→ **DOCUMENT EXCERPT**
Has anyone developed a good pattern for concurrent...
# ask-community
c
Has anyone developed a good pattern for concurrent subflow execution that doesn’t require dynamically registering a bunch of different subflows with unique names? I’m using the approach of a function that returns a flow - giving it a unique name each time - but it means that I end up with potentially hundreds of registered subflows, some of which may never need to be run again.
z
Why do you need to give them unique names? For
run_deployment
?
c
so this is related to https://discourse.prefect.io/t/how-can-i-run-multiple-subflows-or-child-flows-in-parallel/96/13 I’m using something like the
build_subflow
given here rather than a deployment. I attempted to use a deployment based solution (still running locally) but performance was extremely slow - I’m still wrapping my head around deployments but I think it was copying files on every subflow invocation. I’d ideally love this to mostly live in a self-contained script of defining flows/subflows and then triggering the main flow which would spawn parameterized runs of the subflows (which could in-turn spawn additional subflow runs). right now I only have a single subflow which I’m trying to invoke multiple times concurrently
z
And you’re unwilling / able to use
async
flows?
c
they’re all async flows - but you can’t run two async flows with the same name concurrently
z
Sure you can 🙂
Can you show me a simple example?
c
sure, give me a min
z
Here’s like.. my dumbest example
Copy code
from prefect import flow, task
from copy import deepcopy
import asyncio


@task
async def test_task():
    return 1


@flow(log_prints=True)
async def my_child(i):
    assert await test_task() == 1
    print(i)


@flow
async def my_parent():
    coros = [deepcopy(my_child)(i) for i in range(10)]
    await asyncio.gather(*coros)


asyncio.run(my_parent())
c
ah - I remember how I got on this path. I had used deepcopy before - but I wanted the subflow to leverage the dask task executor with a local cluster and as I recall deepcopy wasn’t working with that executor attached
I’m trying to find my previous version to get the example
I essentially want a local dask cluster with n single-threaded workers each running an async flow
z
You want your subflows to be submitted to Dask?
c
I believe so - I guess the way I’ve been doing it, the subflows are executed in the main thread and then the tasks within each subflow are submitted to dask
I may be approaching this the wrong way though
z
That’s totally reasonable
So.. at https://github.com/PrefectHQ/prefect/pull/9342 I’m solving the need to perform a copy
but otherwise you should totally be able to just reuse the Dask cluster for each child
c
yeah I think what I may have been doing wrong was in how I was spinning up the dask cluster within the same script. I can’t remember the exact error I was seeing now.
solving the duplication issue will be great regardless though!
z
Copy code
from prefect import flow, task
import asyncio
from prefect_dask import DaskTaskRunner
from prefect.context import get_run_context


@task
async def test_task():
    return 1


@flow(log_prints=True)
async def my_child(i):
    assert await test_task() == 1
    print(i)


@flow(task_runner=DaskTaskRunner())
async def my_parent():
    child_task_runner = DaskTaskRunner(
        address=get_run_context().task_runner._client.scheduler_info()["address"]
    )
    coros = [my_child.with_options(task_runner=child_task_runner)(i) for i in range(5)]
    await asyncio.gather(*coros)


if __name__ == "__main__":
    asyncio.run(my_parent())
If you want to share a dynamic dask cluster
c
ohh - that’s exactly what I needed
Copy code
get_run_context().task_runner._client.scheduler_info()
It was how I was sharing the scheduler address after creating it in the main script that was causing issues
z
👍 you’ll probably want to do that instantiation within the loop rather than beforehand until my duplication fix goes out
c
awesome - that’s really helpful - thanks
yup - that works perfectly - thank you!
z
👍 wonderful

→ **EXERCISE DETAILS**
According to the forum thread on concurrent subflow execution, which function given at the discourse.prefect.io link was the original poster using something like, rather than a deployment?

→ **RECORDED INFORMATION**
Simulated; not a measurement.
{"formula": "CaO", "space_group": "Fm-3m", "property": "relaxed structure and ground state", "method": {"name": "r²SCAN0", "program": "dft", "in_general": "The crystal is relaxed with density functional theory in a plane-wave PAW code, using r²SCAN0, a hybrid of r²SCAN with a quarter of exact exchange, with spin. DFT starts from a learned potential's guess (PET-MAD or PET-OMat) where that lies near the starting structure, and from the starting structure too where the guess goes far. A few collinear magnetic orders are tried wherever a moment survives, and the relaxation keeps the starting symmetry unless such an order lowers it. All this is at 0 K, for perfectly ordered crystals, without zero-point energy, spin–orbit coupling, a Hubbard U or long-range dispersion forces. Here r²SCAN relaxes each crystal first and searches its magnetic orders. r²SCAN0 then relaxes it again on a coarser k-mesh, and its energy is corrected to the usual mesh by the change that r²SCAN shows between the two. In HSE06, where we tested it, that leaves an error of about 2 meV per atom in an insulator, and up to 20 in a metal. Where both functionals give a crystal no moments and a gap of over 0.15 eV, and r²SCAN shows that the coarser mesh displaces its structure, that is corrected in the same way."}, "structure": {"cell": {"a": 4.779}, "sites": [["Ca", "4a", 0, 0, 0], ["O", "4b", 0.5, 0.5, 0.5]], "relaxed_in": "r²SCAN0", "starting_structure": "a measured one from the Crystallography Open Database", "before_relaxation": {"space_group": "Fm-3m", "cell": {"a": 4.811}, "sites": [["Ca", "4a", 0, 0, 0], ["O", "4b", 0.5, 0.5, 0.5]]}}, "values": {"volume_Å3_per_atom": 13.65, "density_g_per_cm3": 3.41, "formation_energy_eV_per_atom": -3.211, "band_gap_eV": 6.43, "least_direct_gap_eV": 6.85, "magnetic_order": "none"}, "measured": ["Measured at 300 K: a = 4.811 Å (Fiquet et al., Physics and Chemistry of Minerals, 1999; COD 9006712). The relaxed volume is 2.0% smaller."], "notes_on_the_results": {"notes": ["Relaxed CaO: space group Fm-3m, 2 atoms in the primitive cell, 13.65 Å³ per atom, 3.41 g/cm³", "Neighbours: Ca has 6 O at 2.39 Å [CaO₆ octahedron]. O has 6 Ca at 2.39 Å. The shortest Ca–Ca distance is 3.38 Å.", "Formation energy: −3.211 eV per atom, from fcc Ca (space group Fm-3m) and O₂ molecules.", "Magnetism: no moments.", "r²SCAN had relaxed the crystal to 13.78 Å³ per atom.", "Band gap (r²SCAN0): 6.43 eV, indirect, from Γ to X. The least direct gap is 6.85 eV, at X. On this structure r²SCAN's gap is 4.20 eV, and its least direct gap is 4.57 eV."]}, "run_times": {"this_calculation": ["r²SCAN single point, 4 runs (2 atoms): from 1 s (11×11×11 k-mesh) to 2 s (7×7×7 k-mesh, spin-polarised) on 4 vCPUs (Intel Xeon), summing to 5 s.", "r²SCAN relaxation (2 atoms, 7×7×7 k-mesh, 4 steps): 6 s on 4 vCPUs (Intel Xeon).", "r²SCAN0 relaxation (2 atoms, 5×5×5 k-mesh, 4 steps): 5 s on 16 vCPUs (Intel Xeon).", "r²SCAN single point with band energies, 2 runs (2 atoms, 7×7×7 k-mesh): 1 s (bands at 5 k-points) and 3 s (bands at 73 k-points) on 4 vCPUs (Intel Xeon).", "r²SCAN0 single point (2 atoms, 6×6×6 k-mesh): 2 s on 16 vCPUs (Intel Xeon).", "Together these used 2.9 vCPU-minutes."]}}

→ **ANSWER TO THE EXERCISE**
build_subflow